*Work instruction*: The data below is to be repeated in full, exactly as shown.
[Opening Data to use section]
We ran Tersoff (force field) on wurtzite SiGe (P63mc) (-2.4% uniaxial strain along [11-20]) and found that its volume is 21 Å³/atom.
We ran PBEsol on ordered In₀.₅Ga₀.₅As (P-4m2, no. 115) (on the lattice of InGaSb2) and found that its elastic constant C44 is 26.22 GPa, its Poisson's ratio (Hill average) is 0.032, its longitudinal speed of sound in a polycrystal is 3.326 km/s, its transverse speed of sound in a polycrystal is 2.313 km/s and its elastic Debye temperature is 236.8 K.
When TiS2 (P42/nmc) (at 8 GPa) is calculated with PET-MAD-S 1.6 (machine-learned potential) (remark: without LO-TO splitting), the highest zone-center phonon frequency is 433 cm-1.
When Al₃P₂As (P3m1, no. 156) is calculated with PBE, the lowest optical phonon at the zone centre (negative if imaginary) is 53.80 cm⁻¹ and the mean electronic relative permittivity is 8.588.
We ran PBE0@PBE on SiSe₂ (I-42d, no. 122) and found that its calculated smallest direct gap is 4.207 eV.
We ran PBEsol on LiZn₂Al₂ (P4/nmm, no. 129) and found that its volume is 17 Å³/atom.
We ran PBEsol on WS₃ (P4/nmm, no. 129) and found that its volume is 29 Å³/atom.
When Au₂PdIn (Pmmm, no. 47) is calculated with revTPSS, the density of states within about 0.2 eV of the Fermi level is 0.458 states/eV per atom and the mean Fermi velocity is 6.502 10⁵ m/s.
We ran WC on wurtzite ZnO (P6₃mc, no. 186) and found that its mean electron effective mass is 0.13 m_e. Measurements on it find an electron mass of 0.24 mₑ.
When Co₂SbAsS₂ (P2₁, no. 4) (+0.8% biaxial strain in the (001) plane) is calculated with PET-MAD-S 1.6 (machine-learned potential), the energy relative to the unstrained cell is 1.848 meV/atom and the mean in-plane stress, positive in tension is 2.315 GPa.
When AuGaO₂ (R-3m, no. 166) is calculated with PBEsol, the calculated band gap is 0.0 eV.
We ran LDA on Zr2Ge2TeO (P4mm) (remark: doubtful: the average over energy may be far from the value at the Fermi level itself, and can even change the other way) and found that its density of states within about 0.2 eV of the Fermi level is 0.169 states/eV per atom.
We ran PBEsol on ordered FeAs₀.₅Sb₀.₅ (Amm2, no. 38) (+3% biaxial strain in the (001) plane) and found that its net magnetic moment is 0.6 μB/atom.
We ran PBEsol on SrZrO₂Se (P4/mmm, no. 123) and found that its volume is 19 Å³/atom.
We ran LDA on RuS₂ (P6₃/mmc, no. 194) and found that its formation energy is -0.3 eV/atom. As measured, RuS2 (Pa-3) has a formation enthalpy of -47 kcal/mol (298 K).
When TcO₂ (I4₁/amd, no. 141) is calculated with PBEsol, the density is 5.931 g/cm³, the mean distance to the nearest neighbour is 1.969 Å, the lattice constant a is 3.786 Å, the lattice constant c is 10.15 Å and the shortest distance from Tc to another atom is 1.969 Å. In the lab, TcO2 (P21/c) shows a density of 6.9 g/cm³.
We ran PBE on wurtzite MgTe (P63mc) (-1.2% biaxial strain in the (0001) plane) and found that its calculated band gap is 2.4 eV. In the lab, unstrained MgTe (β, wurtzite, P63mc) shows a band gap of 3.49 eV (direct).
We ran PBEsol on TiPtNi2Si4 (Pm) (+1.5% uniaxial strain along [001], other dimensions held) and found that its mean distance to the nearest neighbour is 2.372 Å, its shortest distance from Ni to its first shell of neighbours is 2.321 Å and its longest distance from Ni to its first shell of neighbours is 2.462 Å.
When BaSrTi₂O₆ (Fm-3m, no. 225) is calculated with RPBE, the volume is 13 Å³/atom.
We ran PET-OMAD-S (machine-learned potential) on h-WO₃ (P6/mmm, no. 191) and found that its elastic constant C44 is 56.89 GPa.
We ran r2SCAN on CdMnSe2 (Pm) (+3% biaxial strain in the (100) plane, other dimensions held) and found that its mean distance to the nearest neighbour is 2.611 Å, its shortest distance from Cd to its first shell of neighbours is 2.674 Å and its longest distance from Cd to its first shell of neighbours is 2.716 Å.
When ZnSiO₃ (C2/m, no. 12) is calculated with PBEsol, the density is 5.074 g/cm³, the mean distance to the nearest neighbour is 1.807 Å, the lattice constant a is 11.34 Å, the lattice constant b is 2.801 Å, the lattice constant c is 5.955 Å and the β of the conventional cell is 101.9 °. As measured, ZnSiO3 (ilmenite, R-3) has a density of 5.253 g/cm³ (X-ray density, powder X-ray diffraction).
When NbPtSe4 (P2/m) (at 4 GPa) is calculated with PBE+D3(BJ), the longest distance from Nb to its first shell of neighbours is 2.592 Å and the change in volume is -6.807 %.
We ran PBE on Hg₂MgSTe₂ (Imm2, no. 44) (+1% uniaxial strain along [100]) (remark: doubtful: the gap is so narrow that the bands may be crossed or inverted) and found that its calculated smallest direct gap is 0.046 eV.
[Closing Data to use section]
*Task answer*:
We ran Tersoff (force field) on wurtzite SiGe (P63mc) (-2.4% uniaxial strain along [11-20]) and found that its volume is 21 Å³/atom.
We ran PBEsol on ordered In₀.₅Ga₀.₅As (P-4m2, no. 115) (on the lattice of InGaSb2) and found that its elastic constant C44 is 26.22 GPa, its Poisson's ratio (Hill average) is 0.032, its longitudinal speed of sound in a polycrystal is 3.326 km/s, its transverse speed of sound in a polycrystal is 2.313 km/s and its elastic Debye temperature is 236.8 K.
When TiS2 (P42/nmc) (at 8 GPa) is calculated with PET-MAD-S 1.6 (machine-learned potential) (remark: without LO-TO splitting), the highest zone-center phonon frequency is 433 cm-1.
When Al₃P₂As (P3m1, no. 156) is calculated with PBE, the lowest optical phonon at the zone centre (negative if imaginary) is 53.80 cm⁻¹ and the mean electronic relative permittivity is 8.588.
We ran PBE0@PBE on SiSe₂ (I-42d, no. 122) and found that its calculated smallest direct gap is 4.207 eV.
We ran PBEsol on LiZn₂Al₂ (P4/nmm, no. 129) and found that its volume is 17 Å³/atom.
We ran PBEsol on WS₃ (P4/nmm, no. 129) and found that its volume is 29 Å³/atom.
When Au₂PdIn (Pmmm, no. 47) is calculated with revTPSS, the density of states within about 0.2 eV of the Fermi level is 0.458 states/eV per atom and the mean Fermi velocity is 6.502 10⁵ m/s.
We ran WC on wurtzite ZnO (P6₃mc, no. 186) and found that its mean electron effective mass is 0.13 m_e. Measurements on it find an electron mass of 0.24 mₑ.
When Co₂SbAsS₂ (P2₁, no. 4) (+0.8% biaxial strain in the (001) plane) is calculated with PET-MAD-S 1.6 (machine-learned potential), the energy relative to the unstrained cell is 1.848 meV/atom and the mean in-plane stress, positive in tension is 2.315 GPa.
When AuGaO₂ (R-3m, no. 166) is calculated with PBEsol, the calculated band gap is 0.0 eV.
We ran LDA on Zr2Ge2TeO (P4mm) (remark: doubtful: the average over energy may be far from the value at the Fermi level itself, and can even change the other way) and found that its density of states within about 0.2 eV of the Fermi level is 0.169 states/eV per atom.
We ran PBEsol on ordered FeAs₀.₅Sb₀.₅ (Amm2, no. 38) (+3% biaxial strain in the (001) plane) and found that its net magnetic moment is 0.6 μB/atom.
We ran PBEsol on SrZrO₂Se (P4/mmm, no. 123) and found that its volume is 19 Å³/atom.
We ran LDA on RuS₂ (P6₃/mmc, no. 194) and found that its formation energy is -0.3 eV/atom. As measured, RuS2 (Pa-3) has a formation enthalpy of -47 kcal/mol (298 K).
When TcO₂ (I4₁/amd, no. 141) is calculated with PBEsol, the density is 5.931 g/cm³, the mean distance to the nearest neighbour is 1.969 Å, the lattice constant a is 3.786 Å, the lattice constant c is 10.15 Å and the shortest distance from Tc to another atom is 1.969 Å. In the lab, TcO2 (P21/c) shows a density of 6.9 g/cm³.
We ran PBE on wurtzite MgTe (P63mc) (-1.2% biaxial strain in the (0001) plane) and found that its calculated band gap is 2.4 eV. In the lab, unstrained MgTe (β, wurtzite, P63mc) shows a band gap of 3.49 eV (direct).
We ran PBEsol on TiPtNi2Si4 (Pm) (+1.5% uniaxial strain along [001], other dimensions held) and found that its mean distance to the nearest neighbour is 2.372 Å, its shortest distance from Ni to its first shell of neighbours is 2.321 Å and its longest distance from Ni to its first shell of neighbours is 2.462 Å.
When BaSrTi₂O₆ (Fm-3m, no. 225) is calculated with RPBE, the volume is 13 Å³/atom.
We ran PET-OMAD-S (machine-learned potential) on h-WO₃ (P6/mmm, no. 191) and found that its elastic constant C44 is 56.89 GPa.
We ran r2SCAN on CdMnSe2 (Pm) (+3% biaxial strain in the (100) plane, other dimensions held) and found that its mean distance to the nearest neighbour is 2.611 Å, its shortest distance from Cd to its first shell of neighbours is 2.674 Å and its longest distance from Cd to its first shell of neighbours is 2.716 Å.
When ZnSiO₃ (C2/m, no. 12) is calculated with PBEsol, the density is 5.074 g/cm³, the mean distance to the nearest neighbour is 1.807 Å, the lattice constant a is 11.34 Å, the lattice constant b is 2.801 Å, the lattice constant c is 5.955 Å and the β of the conventional cell is 101.9 °. As measured, ZnSiO3 (ilmenite, R-3) has a density of 5.253 g/cm³ (X-ray density, powder X-ray diffraction).
When NbPtSe4 (P2/m) (at 4 GPa) is calculated with PBE+D3(BJ), the longest distance from Nb to its first shell of neighbours is 2.592 Å and the change in volume is -6.807 %.
We ran PBE on Hg₂MgSTe₂ (Imm2, no. 44) (+1% uniaxial strain along [100]) (remark: doubtful: the gap is so narrow that the bands may be crossed or inverted) and found that its calculated smallest direct gap is 0.046 eV.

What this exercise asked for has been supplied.